WHAT YOU HAVE TO DO :: Read the speech on the Workplace Relations Amendment (Agreement Validation) Bill 2004 and state which committee the speaker says he chairs.

SELECTED TEXT ::
:::

Senator BARNETT (12:04 PM) —I speak in support of the Workplace Relations Amendment (Agreement Validation) Bill 2004. As chairman of the Senate Employment, Workplace Relations and Education Legislation Committee that held an inquiry into this bill just recently, I want to commend and congratulate Kevin Andrews for his swift action to bring this bill forward and into the parliament for passing, because it will validate existing agreements and it will also provide assurance and, I believe, peace of mind to the employers, the employees and the organisations that made those agreements in good faith.

:::

MATERIAL SHOWN ::
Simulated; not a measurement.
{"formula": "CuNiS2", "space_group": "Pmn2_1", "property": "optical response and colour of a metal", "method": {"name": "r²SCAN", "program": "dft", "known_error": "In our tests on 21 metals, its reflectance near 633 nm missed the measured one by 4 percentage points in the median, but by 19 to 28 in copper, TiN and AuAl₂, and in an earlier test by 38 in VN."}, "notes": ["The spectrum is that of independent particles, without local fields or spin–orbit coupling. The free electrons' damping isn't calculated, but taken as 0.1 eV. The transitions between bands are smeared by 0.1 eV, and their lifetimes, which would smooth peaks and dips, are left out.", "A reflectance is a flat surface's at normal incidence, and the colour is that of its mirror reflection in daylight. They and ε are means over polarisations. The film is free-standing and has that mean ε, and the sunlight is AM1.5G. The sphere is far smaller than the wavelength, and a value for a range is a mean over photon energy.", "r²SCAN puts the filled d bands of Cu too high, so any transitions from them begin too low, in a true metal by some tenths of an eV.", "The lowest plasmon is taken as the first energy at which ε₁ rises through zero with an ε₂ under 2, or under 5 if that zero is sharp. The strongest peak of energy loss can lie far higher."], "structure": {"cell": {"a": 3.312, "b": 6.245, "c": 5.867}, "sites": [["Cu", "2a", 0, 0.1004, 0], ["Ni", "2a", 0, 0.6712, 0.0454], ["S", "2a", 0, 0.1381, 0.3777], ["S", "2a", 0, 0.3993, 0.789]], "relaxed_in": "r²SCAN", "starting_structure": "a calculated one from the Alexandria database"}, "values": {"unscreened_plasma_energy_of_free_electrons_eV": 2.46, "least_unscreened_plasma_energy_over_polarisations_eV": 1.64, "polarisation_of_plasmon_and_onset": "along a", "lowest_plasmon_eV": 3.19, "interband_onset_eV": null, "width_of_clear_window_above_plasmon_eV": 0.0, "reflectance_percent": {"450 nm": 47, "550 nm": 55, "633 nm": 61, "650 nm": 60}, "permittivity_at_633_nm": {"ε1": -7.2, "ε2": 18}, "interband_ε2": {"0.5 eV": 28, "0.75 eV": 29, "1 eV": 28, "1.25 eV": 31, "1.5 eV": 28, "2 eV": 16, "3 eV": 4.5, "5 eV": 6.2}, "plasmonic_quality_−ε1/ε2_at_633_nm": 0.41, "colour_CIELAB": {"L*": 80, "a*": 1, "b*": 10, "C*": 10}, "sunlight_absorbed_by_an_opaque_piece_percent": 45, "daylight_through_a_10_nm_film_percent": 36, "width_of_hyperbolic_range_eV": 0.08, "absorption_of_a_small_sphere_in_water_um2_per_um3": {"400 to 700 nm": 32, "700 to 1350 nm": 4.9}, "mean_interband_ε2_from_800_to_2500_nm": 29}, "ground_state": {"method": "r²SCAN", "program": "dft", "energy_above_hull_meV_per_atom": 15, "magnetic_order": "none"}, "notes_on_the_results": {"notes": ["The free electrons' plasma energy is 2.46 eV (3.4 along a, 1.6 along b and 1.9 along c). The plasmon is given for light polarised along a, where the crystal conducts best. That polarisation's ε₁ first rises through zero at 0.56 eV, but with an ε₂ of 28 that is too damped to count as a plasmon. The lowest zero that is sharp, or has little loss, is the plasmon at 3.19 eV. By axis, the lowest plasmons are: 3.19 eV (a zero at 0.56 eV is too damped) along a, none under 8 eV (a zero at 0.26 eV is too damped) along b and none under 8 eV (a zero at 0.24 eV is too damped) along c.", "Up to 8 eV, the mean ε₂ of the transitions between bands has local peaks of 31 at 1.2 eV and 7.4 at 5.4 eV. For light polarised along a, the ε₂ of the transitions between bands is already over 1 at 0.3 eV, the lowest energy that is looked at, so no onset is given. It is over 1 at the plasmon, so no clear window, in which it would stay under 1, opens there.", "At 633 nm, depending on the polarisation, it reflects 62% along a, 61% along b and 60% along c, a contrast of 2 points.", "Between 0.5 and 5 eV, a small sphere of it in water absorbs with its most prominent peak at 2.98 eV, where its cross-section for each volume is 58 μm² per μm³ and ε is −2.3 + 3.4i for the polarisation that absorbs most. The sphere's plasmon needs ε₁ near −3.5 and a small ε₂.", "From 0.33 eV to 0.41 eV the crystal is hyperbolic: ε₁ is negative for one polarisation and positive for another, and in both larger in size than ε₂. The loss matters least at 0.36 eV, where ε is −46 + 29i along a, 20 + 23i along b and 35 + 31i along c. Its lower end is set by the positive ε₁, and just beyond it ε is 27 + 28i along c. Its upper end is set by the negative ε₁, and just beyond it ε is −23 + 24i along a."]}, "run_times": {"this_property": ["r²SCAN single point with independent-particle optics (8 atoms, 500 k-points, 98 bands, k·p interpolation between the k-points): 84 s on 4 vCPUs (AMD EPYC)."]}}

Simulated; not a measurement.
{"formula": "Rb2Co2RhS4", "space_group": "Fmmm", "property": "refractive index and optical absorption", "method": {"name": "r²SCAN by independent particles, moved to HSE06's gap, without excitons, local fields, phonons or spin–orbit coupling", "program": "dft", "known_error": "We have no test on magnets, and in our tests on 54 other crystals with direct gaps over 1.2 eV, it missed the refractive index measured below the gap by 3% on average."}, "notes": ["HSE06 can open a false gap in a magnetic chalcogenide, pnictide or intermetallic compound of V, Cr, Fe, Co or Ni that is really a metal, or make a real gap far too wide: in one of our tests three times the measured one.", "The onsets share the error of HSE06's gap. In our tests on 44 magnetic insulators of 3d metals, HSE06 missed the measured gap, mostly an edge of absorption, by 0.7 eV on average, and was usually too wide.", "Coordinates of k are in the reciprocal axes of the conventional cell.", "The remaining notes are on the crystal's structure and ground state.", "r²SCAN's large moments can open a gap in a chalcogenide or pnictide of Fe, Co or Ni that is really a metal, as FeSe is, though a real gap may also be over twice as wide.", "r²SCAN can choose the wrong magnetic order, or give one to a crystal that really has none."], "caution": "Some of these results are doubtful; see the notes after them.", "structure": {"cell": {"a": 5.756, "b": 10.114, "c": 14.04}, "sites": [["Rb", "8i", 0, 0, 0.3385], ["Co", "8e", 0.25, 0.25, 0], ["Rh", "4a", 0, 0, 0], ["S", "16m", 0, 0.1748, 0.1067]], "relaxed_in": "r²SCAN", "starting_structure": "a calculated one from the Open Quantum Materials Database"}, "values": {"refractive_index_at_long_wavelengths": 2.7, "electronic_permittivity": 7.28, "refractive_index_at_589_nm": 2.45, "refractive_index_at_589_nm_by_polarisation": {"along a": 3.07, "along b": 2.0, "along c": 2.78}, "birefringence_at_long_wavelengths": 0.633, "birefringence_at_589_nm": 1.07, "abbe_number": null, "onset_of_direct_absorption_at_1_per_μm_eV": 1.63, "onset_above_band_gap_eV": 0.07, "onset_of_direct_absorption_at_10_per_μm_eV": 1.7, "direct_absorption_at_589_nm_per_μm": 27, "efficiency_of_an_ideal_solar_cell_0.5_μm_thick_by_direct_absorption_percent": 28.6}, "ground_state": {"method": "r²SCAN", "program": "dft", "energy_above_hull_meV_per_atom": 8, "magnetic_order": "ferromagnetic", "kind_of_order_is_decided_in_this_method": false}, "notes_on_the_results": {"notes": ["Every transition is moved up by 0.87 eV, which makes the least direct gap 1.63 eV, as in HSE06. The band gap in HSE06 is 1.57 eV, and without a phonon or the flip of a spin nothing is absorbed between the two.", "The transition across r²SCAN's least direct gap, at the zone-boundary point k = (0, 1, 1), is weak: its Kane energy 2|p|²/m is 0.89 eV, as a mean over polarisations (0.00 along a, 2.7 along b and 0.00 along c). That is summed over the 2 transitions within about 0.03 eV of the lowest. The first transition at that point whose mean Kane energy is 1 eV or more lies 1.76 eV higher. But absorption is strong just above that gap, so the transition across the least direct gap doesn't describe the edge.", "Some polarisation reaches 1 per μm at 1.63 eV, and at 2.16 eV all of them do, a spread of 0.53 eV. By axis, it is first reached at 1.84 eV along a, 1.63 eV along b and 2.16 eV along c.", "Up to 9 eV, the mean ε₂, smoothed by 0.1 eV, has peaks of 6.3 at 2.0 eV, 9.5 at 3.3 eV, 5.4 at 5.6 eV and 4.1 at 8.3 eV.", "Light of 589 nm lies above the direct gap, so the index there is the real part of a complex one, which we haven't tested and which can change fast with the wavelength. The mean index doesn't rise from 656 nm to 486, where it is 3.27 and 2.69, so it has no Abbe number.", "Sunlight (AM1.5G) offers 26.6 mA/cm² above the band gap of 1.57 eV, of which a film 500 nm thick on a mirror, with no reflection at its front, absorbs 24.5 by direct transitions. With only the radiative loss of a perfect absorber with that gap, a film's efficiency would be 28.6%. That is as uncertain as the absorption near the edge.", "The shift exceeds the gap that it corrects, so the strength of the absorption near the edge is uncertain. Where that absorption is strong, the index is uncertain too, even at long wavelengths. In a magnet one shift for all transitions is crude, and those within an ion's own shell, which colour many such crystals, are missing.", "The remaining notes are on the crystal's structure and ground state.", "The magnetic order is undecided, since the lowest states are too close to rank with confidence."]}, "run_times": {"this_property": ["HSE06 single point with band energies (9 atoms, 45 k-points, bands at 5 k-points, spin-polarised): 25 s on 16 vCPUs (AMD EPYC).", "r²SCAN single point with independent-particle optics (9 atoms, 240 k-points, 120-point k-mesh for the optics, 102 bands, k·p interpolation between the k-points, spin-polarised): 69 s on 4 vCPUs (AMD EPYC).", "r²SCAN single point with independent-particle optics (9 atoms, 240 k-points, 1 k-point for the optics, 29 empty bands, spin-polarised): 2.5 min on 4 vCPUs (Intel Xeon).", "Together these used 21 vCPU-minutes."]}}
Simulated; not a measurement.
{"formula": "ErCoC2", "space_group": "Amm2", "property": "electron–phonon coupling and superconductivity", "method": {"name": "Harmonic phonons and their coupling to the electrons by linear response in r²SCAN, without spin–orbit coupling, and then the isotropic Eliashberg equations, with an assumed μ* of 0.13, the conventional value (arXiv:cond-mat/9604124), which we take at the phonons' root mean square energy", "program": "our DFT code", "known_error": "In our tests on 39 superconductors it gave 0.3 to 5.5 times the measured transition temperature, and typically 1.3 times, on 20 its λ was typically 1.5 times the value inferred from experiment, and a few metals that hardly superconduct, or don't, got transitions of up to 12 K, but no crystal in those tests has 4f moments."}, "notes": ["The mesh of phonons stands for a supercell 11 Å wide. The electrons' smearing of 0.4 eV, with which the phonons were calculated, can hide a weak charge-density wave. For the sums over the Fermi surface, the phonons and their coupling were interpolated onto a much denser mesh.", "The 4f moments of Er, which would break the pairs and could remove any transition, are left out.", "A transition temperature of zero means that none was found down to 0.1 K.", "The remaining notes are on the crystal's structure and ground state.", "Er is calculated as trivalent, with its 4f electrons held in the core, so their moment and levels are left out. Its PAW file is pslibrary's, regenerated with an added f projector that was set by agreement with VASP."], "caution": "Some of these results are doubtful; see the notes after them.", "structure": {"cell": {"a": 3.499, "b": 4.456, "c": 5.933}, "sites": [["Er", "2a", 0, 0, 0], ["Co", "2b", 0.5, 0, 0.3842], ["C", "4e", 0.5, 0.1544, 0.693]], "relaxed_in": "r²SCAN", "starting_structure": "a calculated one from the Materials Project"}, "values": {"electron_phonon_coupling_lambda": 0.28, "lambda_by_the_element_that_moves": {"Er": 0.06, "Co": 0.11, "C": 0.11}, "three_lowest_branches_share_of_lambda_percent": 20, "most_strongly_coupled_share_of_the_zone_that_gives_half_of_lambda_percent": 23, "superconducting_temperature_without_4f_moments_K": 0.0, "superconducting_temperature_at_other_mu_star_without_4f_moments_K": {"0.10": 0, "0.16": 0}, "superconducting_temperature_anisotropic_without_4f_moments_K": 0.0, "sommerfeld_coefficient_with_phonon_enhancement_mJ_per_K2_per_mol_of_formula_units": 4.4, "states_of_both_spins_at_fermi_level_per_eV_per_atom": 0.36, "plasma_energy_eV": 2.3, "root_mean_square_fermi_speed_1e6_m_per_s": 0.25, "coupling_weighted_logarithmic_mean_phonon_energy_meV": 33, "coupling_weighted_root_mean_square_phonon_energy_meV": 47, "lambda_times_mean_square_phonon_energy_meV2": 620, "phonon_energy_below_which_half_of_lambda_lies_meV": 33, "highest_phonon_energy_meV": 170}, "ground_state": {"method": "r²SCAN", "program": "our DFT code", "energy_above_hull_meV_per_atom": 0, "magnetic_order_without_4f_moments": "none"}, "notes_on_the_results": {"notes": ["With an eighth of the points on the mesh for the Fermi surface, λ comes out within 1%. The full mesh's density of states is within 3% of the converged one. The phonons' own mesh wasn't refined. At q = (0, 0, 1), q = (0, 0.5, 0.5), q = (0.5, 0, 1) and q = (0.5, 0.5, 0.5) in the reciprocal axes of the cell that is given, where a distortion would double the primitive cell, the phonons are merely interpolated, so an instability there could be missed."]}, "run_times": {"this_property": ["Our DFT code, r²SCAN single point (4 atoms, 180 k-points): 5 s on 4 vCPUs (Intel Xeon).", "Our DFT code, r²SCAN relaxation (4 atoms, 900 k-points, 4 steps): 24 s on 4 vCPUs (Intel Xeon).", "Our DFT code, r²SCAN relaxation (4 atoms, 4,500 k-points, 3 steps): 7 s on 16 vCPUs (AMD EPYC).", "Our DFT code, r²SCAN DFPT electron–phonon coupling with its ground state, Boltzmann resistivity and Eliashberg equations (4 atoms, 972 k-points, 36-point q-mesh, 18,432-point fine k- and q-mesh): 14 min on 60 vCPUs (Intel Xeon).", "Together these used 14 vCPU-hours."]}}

:::

SOLUTION FOR THIS EXERCISE :: The Senate Employment, Workplace Relations and Education Legislation Committee.